By Amye Bensenhaver

In an era when virtually every public official gives lip service to the importance of transparency and accountability, what is it that motivates a legislator to introduce a bill that abridges these twin goals?

Amye Bensenhaver

What, indeed, when our time-tested open records law strikes a reasonable balance between the need for public oversight of governmental operations and the competing need for governmental confidentiality.

Twice last week open government proponents asked this question. On Feb. 13, Senator Danny Carroll, R-Paducah, filed SB 193. That bill, which innocuously inserts gender-neutral language into a rarely invoked provision of the open records law, is widely believed to be a “placeholder” for refiling SB 14.

SB 14 was widely criticized in the early days of the 2019 session.
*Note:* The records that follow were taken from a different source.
| Atom | x | y | z | Move | Outward | Neighbours in the crystal, as cut and relaxed |
| --- | --- | --- | --- | --- | --- | --- |
| H 1 | 5.601 | 0.718 | −10.236 | 0.093 | −0.093 | 4, 3, 3 |
| H 2 | 2.986 | 2.228 | −10.234 | 0.022 | +0.022 | 3, 3, 3 |
| H 3 | 5.600 | 3.738 | −10.233 | 0.021 | +0.021 | 3, 3, 3 |
| H 4 | 5.614 | 0.740 | −3.669 | held |  | 3, 3, 3 |
| H 5 | 5.576 | 3.737 | −3.668 | held |  | 3, 3, 3 |
| H 6 | 2.999 | 2.205 | −3.667 | held |  | 3, 3, 3 |
| H 7 | 6.533 | 2.332 | −2.547 | held |  | 4, 4, 4 |
| H 8 | 3.919 | 0.613 | −2.547 | held |  | 4, 4, 4 |
| H 9 | 3.737 | 3.738 | −2.546 | held |  | 4, 4, 4 |
| H 10 | 3.039 | 2.137 | −0.901 | held |  | 3, 3, 3 |
| H 11 | 5.654 | 0.809 | −0.901 | held |  | 3, 3, 3 |
| H 12 | 5.497 | 3.738 | −0.901 | held |  | 3, 3, 3 |
| H 13 | 7.345 | 3.737 | 0.901 | held |  | 4, 4, 4 |
| H 14 | 2.115 | 0.718 | 1.018 | held |  | 3, 3, 3 |
| H 15 | 4.730 | 2.227 | 1.018 | held |  | 3, 3, 3 |
| H 16 | 7.348 | 3.738 | 7.557 | 0.023 | −0.004 | 3, 3, 3 |
| H 17 | 4.728 | 2.226 | 7.558 | 0.024 | −0.004 | 3, 3, 3 |
| H 18 | 2.113 | 0.721 | 7.558 | 0.023 | −0.005 | 3, 3, 3 |
| H 19 | 3.862 | 3.738 | 8.693 | 0.117 | +0.010 | 4, 4, 4 |
| H 20 | 6.471 | 2.231 | 8.694 | 0.117 | +0.010 | 4, 4, 4 |
| H 21 | 3.857 | 0.714 | 8.694 | 0.117 | +0.010 | 4, 4, 4 |
| H 22 | 2.113 | 0.721 | 10.390 | 0.118 | +0.061 | 3, 3, 3 |
| H 23 | 2.118 | 3.737 | 10.390 | 0.118 | +0.061 | 3, 3, 3 |
| H 24 | 4.728 | 2.225 | 10.390 | 0.118 | +0.061 | 3, 3, 3 |
| N 25 | 3.857 | 3.738 | −7.965 | 0.010 | −0.005 | 6, 6, 6 |
| N 26 | 3.857 | 0.718 | −7.965 | 0.011 | −0.005 | 6, 6, 6 |
| N 27 | 6.472 | 2.228 | −7.965 | 0.010 | −0.005 | 6, 6, 6 |
| N 28 | 4.729 | 2.228 | −5.629 | 0.008 | +0.008 | 6, 6, 6 |
| N 29 | 2.114 | 0.718 | −5.628 | 0.008 | +0.008 | 6, 6, 6 |
| N 30 | 7.344 | 3.738 | −5.628 | 0.010 | +0.010 | 6, 6, 6 |
| N 31 | 3.863 | 0.709 | 3.260 | held |  | 6, 6, 6 |
| N 32 | 6.478 | 2.235 | 3.260 | held |  | 6, 6, 6 |
| N 33 | 3.849 | 3.737 | 3.260 | held |  | 6, 6, 6 |
| N 34 | 2.987 | 2.227 | 5.609 | 0.000 | 0.000 | 6, 6, 6 |
| N 35 | 5.602 | 0.719 | 5.610 | 0.000 | 0.000 | 6, 6, 6 |
| N 36 | 5.600 | 3.738 | 5.609 | 0.004 | −0.003 | 6, 6, 6 |
| Mg 37 | 7.344 | 3.738 | −9.317 | 0.074 | +0.071 | 6, 6, 6 |
| Mg 38 | 4.729 | 2.228 | −9.313 | 0.074 | +0.071 | 6, 6, 6 |
| Mg 39 | 2.113 | 0.719 | −9.313 | 0.074 | +0.070 | 6, 6, 6 |
| Mg 40 | 2.115 | 0.718 | −1.816 | held |  | 6, 6, 6 |
| Mg 41 | 4.730 | 2.228 | −1.816 | held |  | 6, 6, 6 |
| Mg 42 | 7.345 | 3.738 | −1.276 | held |  | 7, 7, 7 |
| Mg 43 | 5.580 | 3.737 | 1.984 | held |  | 6, 6, 6 |
| Mg 44 | 2.997 | 2.209 | 1.987 | held |  | 6, 6, 6 |
| Mg 45 | 5.612 | 0.736 | 1.988 | held |  | 6, 6, 6 |
| Mg 46 | 5.602 | 0.718 | 9.479 | 0.064 | +0.064 | 6, 6, 6 |
| Mg 47 | 2.986 | 2.228 | 9.477 | 0.062 | +0.062 | 6, 6, 6 |
| Mg 48 | 5.601 | 3.738 | 9.488 | 0.466 | −0.466 | 7, 6, 6 |
| Ti 49 | 5.599 | 0.713 | −6.820 | 0.018 | +0.018 | 15, 15, 15 |
| Ti 50 | 5.606 | 3.738 | −6.820 | 0.031 | +0.031 | 15, 15, 15 |
| Ti 51 | 2.983 | 2.232 | −6.820 | 0.031 | +0.031 | 15, 15, 15 |
| Ti 52 | 6.476 | 2.232 | −4.409 | held |  | 16, 16, 16 |
| Ti 53 | 3.862 | 0.713 | −4.408 | held |  | 16, 16, 16 |
| Ti 54 | 3.852 | 3.738 | −4.408 | held |  | 16, 16, 16 |
| Ti 55 | 7.339 | 3.738 | 4.427 | held |  | 15, 15, 15 |
| Ti 56 | 4.733 | 2.232 | 4.441 | held |  | 15, 15, 15 |
| Ti 57 | 2.117 | 0.713 | 4.441 | held |  | 15, 15, 15 |
| Ti 58 | 3.858 | 3.738 | 6.819 | 0.006 | −0.002 | 16, 16, 16 |
| Ti 59 | 6.474 | 2.229 | 6.819 | 0.005 | −0.002 | 16, 16, 16 |
| Ti 60 | 3.859 | 0.717 | 6.819 | 0.006 | −0.002 | 16, 16, 16 |

These are the cut slab's bonds that have an atom within 2 Å of the outermost ones, with the same pairs of atoms after relaxing.

| Bond | Count | Mean and range as cut (Å) | Relaxed (Å) |
| --- | --- | --- | --- |
| Mg–H | 27 | 1.971 (1.89 to 2.07) | 1.950 (1.91 to 1.97) |
| Mg–N | 9 | 2.160 (2.15 to 2.17) | 2.205 (2.20 to 2.21) |
| Ti–H | 3 | 1.866 (1.87) | 1.874 (1.87) |

The surface stress f is the face's pull on the crystal along it. VASP printed these stresses for the slab's lowest point and then for the crystal, where a negative one is tension. x and y are those of the coordinates above, in which the surface cell's edges are (5.231, 0.000) and (2.615, 4.530) Å.

```
  Direction    XX          YY          ZZ          XY          YZ          ZX
  in kB      -8.79264    -8.84419    -6.67103     0.06468    -0.00312    -0.05888

  Direction    XX          YY          ZZ          XY          YZ          ZX
  in kB     -10.36225   -10.45965    -8.67385     0.08436    -0.02451    -0.04245
```

With the slab's cell of 837.8 Å³, and the 532.2 Å³ that its atoms fill in the crystal, f = −0.01 (σ_slab V_slab − σ_crystal V_crystal)/2A in N/m. So f_xx = −0.01 × (−8.793 × 837.8 − (−10.362) × 532.2)/(2 × 23.69) = 0.39 N/m, and likewise f_yy = 0.39 and f_xy = 0.00. Its principal values are 0.39 and 0.39 N/m. A positive value means that the face would shrink, and each is the mean of the slab's two sides.

At point 1, one step from the lowest, the slab's stress was:

```
  Direction    XX          YY          ZZ          XY          YZ          ZX
  in kB      -8.64081    -8.69942    -4.22990     0.05066    -0.08425    -0.06593
```

That step changes a principal value by at most 0.03 N/m.

At the starting geometry the slab's stress and the crystal's on the finer mesh were:

```
  Direction    XX          YY          ZZ          XY          YZ          ZX
  in kB      -8.59673    -8.65399    -4.28158     0.05011    -0.08425    -0.06589

  Direction    XX          YY          ZZ          XY          YZ          ZX
  in kB     -10.41780   -10.51533    -8.57733     0.08448    -0.02514    -0.04354
```

There f_xx, f_yy and f_xy are 0.36, 0.36 and 0.00 N/m on the usual mesh, and 0.35, 0.35 and 0.00 on the finer. The largest change of a principal value is 0.01 N/m.

The error bar of this face's principal stresses, in N/m, is 0.028 for the last step and 0.014 for the mesh, which combine as √(0.028² + 0.014²) = 0.031. It leaves out the thickness and the held atoms.

By Tersoff and Hamann's rule, an STM's current follows the density of the states between the Fermi level and the bias, at the tip. The tip is set to follow the density that those states have on average 2.5 Å above the outermost atom, or 8 times their largest near 5 Å if that is more. From VASP's partial densities the program returned:

| States | Window on the slab's zero (eV) | Levels in it | Density followed (e/Å³) | Lowest and highest tip (Å) | Corrugation (Å) |
| --- | --- | --- | --- | --- | --- |
| filled | 2.57 to 3.08 | 29 | 6.31e−06 | 2.46 and 2.55 | 0.09 |
| empty | 3.12 to 3.63 | 68 | 1.77e−05 | 2.13 and 2.25 | 0.12 |

The tip is kept between −2.0 and 5 Å. An image that rests on few levels depends on the k-mesh.

The (001) slab's upper side in a simulated constant-current STM, from its filled and empty states within 0.5 eV of its highest filled and lowest empty levels. Heights are from the outermost atom, and the atoms within 1.2 Å of that are marked in the left half.

## What the slabs give

| Face | DFT (J/m²) | PET-MAD (J/m²) | Ratio | 2γ in DFT (meV/Å²) |
| --- | --- | --- | --- | --- |
| (001) | 0.238 | 0.288 | 0.83 | 29.7 |

The errors of (001) in J/m² are 0.000 for further relaxation, 0.097 for the thickness and 0.001 for the mesh, which combine as √(0.000² + 0.097² + 0.001²) = 0.097. The error bars cover further relaxation, the thickness and the mesh. They don't cover the functional's own error.

The least work that parts the crystal along (001) is that of making two faces, 2γ = 0.475 J/m². A real crack takes more.

## Result

The one face calculated in r²SCAN+rVV10, (001), has 0.24 ± 0.10 J/m², with H outermost. Its cut breaks 1 Mg–H bond in each surface cell. Making two such faces takes 2γ = 0.48 J/m², or 30 meV/Å². PET-MAD gives 0.29 for it. The error bars cover further relaxation, the thickness and the mesh. They don't cover the functional's own error. In PET-MAD the 10 faces run from 0.29 to 2.08 J/m².

By PET-MAD's energies the equilibrium crystal has the most area on (001) (77% of its area), (1 1 −1) (11%) and (100) (5%), with a mean of 0.68 J/m².

## Limits

The faces are clean, in vacuum and at 0 K, and have the crystal's own composition. A rearrangement that one shake missed, a reconstruction in a larger cell, another termination or adsorbed molecules could lower them. The two sides of (001) differ, so its energy is their mean. The shape lacks (3 0 −1), (3 3 −1), (010) and (3 1 −1), which gave no usable slab and might take a share of it. In PET-MAD an atom moves over 2 Å on (112), which may be a reaction. DFT didn't check that, and the ranking depends on it.


The potential's γ falls with the slab's thickness, on (001) from 0.29 J/m² at 60 atoms to 0.19 at 180, probably as DFT's crystal
  isn't at the potential's own minimum. So its γ are probably too low, and its ranking is rough.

It created a statutory scheme that competed, and often conflicted, with Kentucky’s open records law. Among other things, it exempted public employee disciplinary records from public inspection, imposed stiffer penalties on records custodians for disclosing information than current law imposes on agencies that willfully withhold nonprotected information, and authorized the courts to declare a records request “frivolous” and impose agency attorneys’ fees on “frivolous” requesters.

Confronted by overwhelming opposition, Carroll withdrew the bill and agreed to work with the Kentucky Press Association to address critics’ objections.

But last week WKMS-FM reported that Carroll intends to refile a “simplified” version of the bill. Although the refiled bill will delete the provision authorizing nondisclosure of disciplinary records, KPA counsel Michael Abate expressed continuing opposition. He explained that the bill “press[es] some of these procedural and systemic portions of the [open records] law” that are “unwise” and likely to have serious “unintended consequences.”

If, as expected, SB 193 largely mirrors SB 14 the cost to transparency and accountability will be incalculable.

Not to be outdone Representative Jason Petrie, R-Elkton, introduced HB 387, an act “relating to public records for economic development,” on Feb. 14. Petrie sponsored last year’s HB 216. Rolled into and enacted into law as HB 302, it created two new exceptions to Kentucky’s open government laws, both designed to prevent the public from exercising an existing legal, albeit limited, right to monitor public procurement.

HB 387 erects additional impediments to public access by expanding two existing exceptions to the open records law. It restricts access to records confidentially disclosed to a public agency to “participate in an activity that is regulated by a public agency” and prohibits disclosure of “trade secrets” to “any person.” It curiously redefines the term “trade secret” to include “financial information, information regarding the identity or investment interest of shareholders, and present or future business plans” in contrast to the definition of the term that appears in Kentucky’s Uniform Trade Secrets Act.

This is precisely the information at issue in the Braidy Industries open records case pending in the courts.

Perhaps most troubling, HB 387 introduces two new exceptions to the open records law for “information declared confidential by the Kentucky Economic Development Finance Authority pursuant to an administrative regulation” and “records that pertain to proposed economic development incentives not  adopted in final action through acceptance by the grantee and approval by the relevant public agency.”

Critics have noted that this language would have authorized nondisclosure of the City of Louisville’s unsuccessful Amazon incentive package, an issue also in the courts.

Finally, HB 387 expands the exception for records “pertaining to a prospective location of a business or industry” in Kentucky to the same records from “states, territories, or countries with whom the Commonwealth had a reciprocal economic development agreement at the time of the creation or receipt of the records.”

It is unclear what particular records access issue this provision is intended to preempt. It is abundantly clear that the public’s ability to scrutinize how public agencies incentivize and “promote” economic development, to expose self-dealing, and to assess the legitimacy and financial bona fides of private entities doing business with the state, will be severely impaired if HB 387 becomes law.

Gone are the days when we anticipated bills like SB 230 authorizing emailed open records requests and filed by Senator Will Schroder, R-Wilder, on Feb. 15. Last amended in 1994, the current law permits submission of requests by hand delivery, mail, or fax, but has been interpreted to exclude emailed requests. If enacted, SB 230 will make the law more user-friendly and bring Kentucky one step closer to entering the 21st century.

Now we await each legislative session with trepidation and watch in disgust as the legislature undertakes the steady erosion of our open government laws to promote its agenda and the sunlight fades in Kentucky.

Amye Bensenhaver worked in the Kentucky Attorney General’s office for 25 years as an assistant attorney general focusing exclusively on open records and open meetings dispute resolution.